Using Features for Classification Weak Learner Example: Apply a threshold to a feature (the response of the image to a filter) How to find a threshold?

Using Features for Classification How to find a threshold? Start with labeled training data 9,832 face images (positive examples) 10,000 non-face images (sub-windows cut from other pictures containing no faces) (negative examples) Compute some measure of how good a particular threshold his (e.g. accuracy ), then find the threshold that gives the best result

Using Features for Classification For a particular threshold on a particular feature, compute: True positives (faces that are identified as faces) True negatives (non-face patches that are identified as non-faces) False positives (non-faces identified as faces) False negatives (faces identified as non-faces) Accuracy: % correctly classified Classification Error: 1 - Accuracy For each feature, choose a threshold that maximizes the accuracy Classifier Result positive negative Known Classification positive True Positive False Negative negative False Positive True Negative Confusion Matrix

Using Features for Classification How do you know which feature to use? Try them all and pick the one that gives the best result Then, choose the next one that does the next best job, emphasizing the misclassified images Each threshold on a single feature gives mediocre results, but if you combine them in a clever way, you can get good results (That s the extremely short version of boosting )

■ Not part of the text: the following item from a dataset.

A fitted model's guesses for possibly hypothetical materials (not calculations)

Ni4OsTa3Te4 (P2/m) by ML-DFT-HSE06 => predicted bandgap energy 0.00 eV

Training: Classification with Adaboost Given a pool of weak learners and some data, Create a boosted classifier by An awesome Machine Learning Algorithm! choosing a good combination of K weak learners and associated weights In our case Train a Weak Learner = = Choose a feature to use and which threshold to apply

Classification with Adaboost Training: Initialization: Assign data weights uniformly to each data point For 1:K Train all of the weak learners Compute the weighted classification error using weights assigned to each data point Choose the weak learner with the lowest weighted error Compute a classifier weight associated with the weak learner, based on the classification error Adjust the weights for the data points to emphasize misclassified points (Specifics of how to compute weights in paper)

Classification with Adaboost Classification: Use the boosted classifier (the weak learners and associated weights we found during training) to label faces Evaluate each weak learner we chose on the new data point by computing the response of the image to the filter and applying the threshold to obtain a binary result Make a final decision by computing a weighted sum of the classification results from the weak learners

Classification Cascade Tradeoff between more complex classifier that uses more features (computational cost) and accuracy What is an acceptable error rate? What is an acceptable computational cost? Can we have our cake and eat it too?

Classification Cascade Solution: Use a cascade of increasingly complex classifiers Create less complex classifiers with fewer weak learners that achieve high detection rates (maybe with extra false positives) Evaluate more complex, more picky, classifiers only after the image passes the early classifiers Train later classifiers in the cascade using only images that pass earlier classifiers

To Detect Faces Divide large images into overlapping sub-windows Apply classifier cascade to each sub-window Apply to sub-windows of different sizes by scaling the features (using larger box filters)

Discussion Questions: What is the relationship between an image feature and the response of an image to a box filter applied at a particular location? If you were given a set of labeled images and a filter response for some particular filter, how would you choose a threshold to use? How would you adjust your procedure for finding the best possible threshold if you wanted to find the best threshold that recognized at least 99% of faces, even if it let through some nonfaces (false positives)? Given an image, what are the steps for labeling it as face or nonface? What is a classifier cascade and why would you want to use one?